All of the data below is to be output without alteration.
──────── Data block ────────
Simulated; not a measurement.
{"formula": "Na5LuMo4O16", "space_group": "I4_1/a", "property": "elastic stiffness", "method": {"name": "r²SCAN, from the stresses under strains of about 1% with the atoms relaxed, at 0 K", "program": "dft", "known_error": "In our tests of r²SCAN on semiconductors and insulators without moments, the bulk modulus was typically 6% from the measured one (167 crystals), and the shear modulus 4%, mostly too high (57)."}, "notes": ["The constants are the independent ones, in Voigt's notation, with x along a and y in the plane of a and b.", "The first three moduli are a polycrystal's, as Hill's means of Reuss's and Voigt's bounds, and they give the sound speeds and the Debye temperature. The hydrostatic bulk modulus is a single crystal's, in the limit of zero pressure. The minimum conductivity is Cahill's estimate of what vibrations alone would carry in the same solid fully disordered, at high temperature, and isn't the crystal's.", "An elastically stable crystal can still have unstable vibrations.", "The remaining notes are on the crystal's structure and ground state.", "In a wide-gap oxide of Ti, V, Nb, Ta, Mo or W, the gap in r²SCAN is typically 0 to 15% below the measured edge of absorption, by our tests."], "structure": {"origin_choice": 2, "cell": {"a": 11.32, "c": 11.279}, "sites": [["Na", "4a", 0, 0.25, 0.125], ["Na", "16f", 0.1196, 0.0454, 0.8445], ["Lu", "4b", 0, 0.25, 0.625], ["Mo", "16f", 0.0924, 0.0676, 0.3646], ["O", "16f", 0.0311, 0.3976, 0.2756], ["O", "16f", 0.061, 0.3619, 0.7867], ["O", "16f", 0.0812, 0.4271, 0.5605], ["O", "16f", 0.1803, 0.4655, 0.9785]], "relaxed_in": "r²SCAN", "starting_structure": "a measured one from the Crystallography Open Database"}, "values": {"bulk_modulus_GPa": 57.8, "shear_modulus_GPa": 24.7, "young_modulus_GPa": 64.8, "poisson_ratio": 0.31, "elastically_stable": true, "elastic_constants_GPa": {"C11": 97.1, "C12": 35.8, "C13": 42.0, "C33": 86.4, "C44": 24.7, "C66": 23.1, "C16": -7.6}, "density_g_per_cm3": 4.27, "hydrostatic_bulk_modulus_GPa": 57.8, "bulk_modulus_bounds_GPa": [57.8, 57.8], "shear_modulus_bounds_GPa": [24.1, 25.2], "universal_anisotropy_index": 0.23, "bulk_over_shear_modulus": 2.34, "young_moduli_along_x_y_z_GPa": [69.9, 69.9, 59.9], "linear_compressibilities_along_x_y_z_per_TPa": [5.58, 5.58, 6.15], "longitudinal_sound_speed_km_per_s": 4.61, "transverse_sound_speed_km_per_s": 2.4, "mean_sound_speed_km_per_s": 2.69, "debye_temperature_K": 333, "minimum_lattice_thermal_conductivity_W_per_m_K": 0.91}, "ground_state": {"method": "r²SCAN", "program": "dft", "energy_above_hull_meV_per_atom": 0, "magnetic_order": "none"}, "run_times": {"this_property": ["r²SCAN relaxation in a fixed cell for the elastic constants, 5 runs (52 atoms, 3×3×3 k-mesh): from 23 s (3 steps) to 60 s (5 steps) on 16 vCPUs, summing to 3.4 min."]}}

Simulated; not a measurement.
{"formula": "La2TeO5", "space_group": "P2_1/c", "property": "spin–orbit splittings at the band edges", "method": {"name": "r²SCAN with spin–orbit coupling", "program": "dft", "known_error": "In our tests on 11 semiconductors with no atom heavier than tellurium, r²SCAN's split-off energies were typically 5% under the measured ones (in Carrier and Wei, arXiv:cond-mat/0403409), while its gaps are usually too narrow, and its spin splittings have had only one test against measurement (Sakano et al., arXiv:1205.3005)."}, "notes": ["The bands, and so the gap, were made self-consistent with spin–orbit coupling, with no atom moved.", "The crystal has an inversion, which with time reversal keeps every level twofold, so no band's spins are split.", "Coordinates of k are in the reciprocal axes of the conventional cell.", "The remaining notes are on the crystal's structure and ground state.", "The gap in r²SCAN is typically 20 to 30% too narrow, by our tests."], "structure": {"cell": {"a": 10.164, "b": 7.423, "c": 6.91, "beta": 100.26}, "sites": [["La", "4e", 0.0341, 0.1219, 0.2485], ["La", "4e", 0.3708, 0.13, 0.0776], ["Te", "4e", 0.2847, 0.6014, 0.0945], ["O", "4e", 0.0852, 0.6493, 0.9361], ["O", "4e", 0.1318, 0.1074, 0.9546], ["O", "4e", 0.2859, 0.0758, 0.3874], ["O", "4e", 0.3864, 0.7249, 0.4927], ["O", "4e", 0.4225, 0.0644, 0.7485]], "relaxed_in": "r²SCAN", "starting_structure": "a calculated one from the Alexandria database"}, "values": {"r²SCAN_gap_without_the_coupling_eV": 3.14, "r²SCAN_gap_with_the_coupling_eV": 3.12, "valence_top_at": "near k = (0.08, 0, 0.33)", "conduction_bottom_at": "Γ", "valence_spin_splitting_meV": 0, "valence_spin_splitting_coefficient_α_eV_Å": 0, "conduction_spin_splitting_meV": 0, "conduction_spin_splitting_coefficient_α_eV_Å": 0}, "ground_state": {"method": "r²SCAN", "program": "dft", "energy_above_hull_meV_per_atom": 92, "magnetic_order": "none"}, "notes_on_the_results": {"notes": ["Without the coupling, the conduction edge at Γ has three levels within 292 meV. With it, the second pair of levels there lies 33 meV higher than the first, and the third 307 meV higher. The closest fit to one threefold level has a split-off energy of 28 meV. That doesn't count as a value, since they may be unrelated f levels of La.", "Without the coupling, the valence edge isn't a threefold level that lies clear of the other bands, so it gets no split-off energy."]}, "run_times": {"this_property": ["r²SCAN+SOC single point with band energies (32 atoms, 24 k-points, with a search for the band edges over many further k-points): 31 s on 16 vCPUs (AMD EPYC)."]}}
────────
### Response below
Simulated; not a measurement.
{"formula": "Na5LuMo4O16", "space_group": "I4_1/a", "property": "elastic stiffness", "method": {"name": "r²SCAN, from the stresses under strains of about 1% with the atoms relaxed, at 0 K", "program": "dft", "known_error": "In our tests of r²SCAN on semiconductors and insulators without moments, the bulk modulus was typically 6% from the measured one (167 crystals), and the shear modulus 4%, mostly too high (57)."}, "notes": ["The constants are the independent ones, in Voigt's notation, with x along a and y in the plane of a and b.", "The first three moduli are a polycrystal's, as Hill's means of Reuss's and Voigt's bounds, and they give the sound speeds and the Debye temperature. The hydrostatic bulk modulus is a single crystal's, in the limit of zero pressure. The minimum conductivity is Cahill's estimate of what vibrations alone would carry in the same solid fully disordered, at high temperature, and isn't the crystal's.", "An elastically stable crystal can still have unstable vibrations.", "The remaining notes are on the crystal's structure and ground state.", "In a wide-gap oxide of Ti, V, Nb, Ta, Mo or W, the gap in r²SCAN is typically 0 to 15% below the measured edge of absorption, by our tests."], "structure": {"origin_choice": 2, "cell": {"a": 11.32, "c": 11.279}, "sites": [["Na", "4a", 0, 0.25, 0.125], ["Na", "16f", 0.1196, 0.0454, 0.8445], ["Lu", "4b", 0, 0.25, 0.625], ["Mo", "16f", 0.0924, 0.0676, 0.3646], ["O", "16f", 0.0311, 0.3976, 0.2756], ["O", "16f", 0.061, 0.3619, 0.7867], ["O", "16f", 0.0812, 0.4271, 0.5605], ["O", "16f", 0.1803, 0.4655, 0.9785]], "relaxed_in": "r²SCAN", "starting_structure": "a measured one from the Crystallography Open Database"}, "values": {"bulk_modulus_GPa": 57.8, "shear_modulus_GPa": 24.7, "young_modulus_GPa": 64.8, "poisson_ratio": 0.31, "elastically_stable": true, "elastic_constants_GPa": {"C11": 97.1, "C12": 35.8, "C13": 42.0, "C33": 86.4, "C44": 24.7, "C66": 23.1, "C16": -7.6}, "density_g_per_cm3": 4.27, "hydrostatic_bulk_modulus_GPa": 57.8, "bulk_modulus_bounds_GPa": [57.8, 57.8], "shear_modulus_bounds_GPa": [24.1, 25.2], "universal_anisotropy_index": 0.23, "bulk_over_shear_modulus": 2.34, "young_moduli_along_x_y_z_GPa": [69.9, 69.9, 59.9], "linear_compressibilities_along_x_y_z_per_TPa": [5.58, 5.58, 6.15], "longitudinal_sound_speed_km_per_s": 4.61, "transverse_sound_speed_km_per_s": 2.4, "mean_sound_speed_km_per_s": 2.69, "debye_temperature_K": 333, "minimum_lattice_thermal_conductivity_W_per_m_K": 0.91}, "ground_state": {"method": "r²SCAN", "program": "dft", "energy_above_hull_meV_per_atom": 0, "magnetic_order": "none"}, "run_times": {"this_property": ["r²SCAN relaxation in a fixed cell for the elastic constants, 5 runs (52 atoms, 3×3×3 k-mesh): from 23 s (3 steps) to 60 s (5 steps) on 16 vCPUs, summing to 3.4 min."]}}

Simulated; not a measurement.
{"formula": "La2TeO5", "space_group": "P2_1/c", "property": "spin–orbit splittings at the band edges", "method": {"name": "r²SCAN with spin–orbit coupling", "program": "dft", "known_error": "In our tests on 11 semiconductors with no atom heavier than tellurium, r²SCAN's split-off energies were typically 5% under the measured ones (in Carrier and Wei, arXiv:cond-mat/0403409), while its gaps are usually too narrow, and its spin splittings have had only one test against measurement (Sakano et al., arXiv:1205.3005)."}, "notes": ["The bands, and so the gap, were made self-consistent with spin–orbit coupling, with no atom moved.", "The crystal has an inversion, which with time reversal keeps every level twofold, so no band's spins are split.", "Coordinates of k are in the reciprocal axes of the conventional cell.", "The remaining notes are on the crystal's structure and ground state.", "The gap in r²SCAN is typically 20 to 30% too narrow, by our tests."], "structure": {"cell": {"a": 10.164, "b": 7.423, "c": 6.91, "beta": 100.26}, "sites": [["La", "4e", 0.0341, 0.1219, 0.2485], ["La", "4e", 0.3708, 0.13, 0.0776], ["Te", "4e", 0.2847, 0.6014, 0.0945], ["O", "4e", 0.0852, 0.6493, 0.9361], ["O", "4e", 0.1318, 0.1074, 0.9546], ["O", "4e", 0.2859, 0.0758, 0.3874], ["O", "4e", 0.3864, 0.7249, 0.4927], ["O", "4e", 0.4225, 0.0644, 0.7485]], "relaxed_in": "r²SCAN", "starting_structure": "a calculated one from the Alexandria database"}, "values": {"r²SCAN_gap_without_the_coupling_eV": 3.14, "r²SCAN_gap_with_the_coupling_eV": 3.12, "valence_top_at": "near k = (0.08, 0, 0.33)", "conduction_bottom_at": "Γ", "valence_spin_splitting_meV": 0, "valence_spin_splitting_coefficient_α_eV_Å": 0, "conduction_spin_splitting_meV": 0, "conduction_spin_splitting_coefficient_α_eV_Å": 0}, "ground_state": {"method": "r²SCAN", "program": "dft", "energy_above_hull_meV_per_atom": 92, "magnetic_order": "none"}, "notes_on_the_results": {"notes": ["Without the coupling, the conduction edge at Γ has three levels within 292 meV. With it, the second pair of levels there lies 33 meV higher than the first, and the third 307 meV higher. The closest fit to one threefold level has a split-off energy of 28 meV. That doesn't count as a value, since they may be unrelated f levels of La.", "Without the coupling, the valence edge isn't a threefold level that lies clear of the other bands, so it gets no split-off energy."]}, "run_times": {"this_property": ["r²SCAN+SOC single point with band energies (32 atoms, 24 k-points, with a search for the band edges over many further k-points): 31 s on 16 vCPUs (AMD EPYC)."]}}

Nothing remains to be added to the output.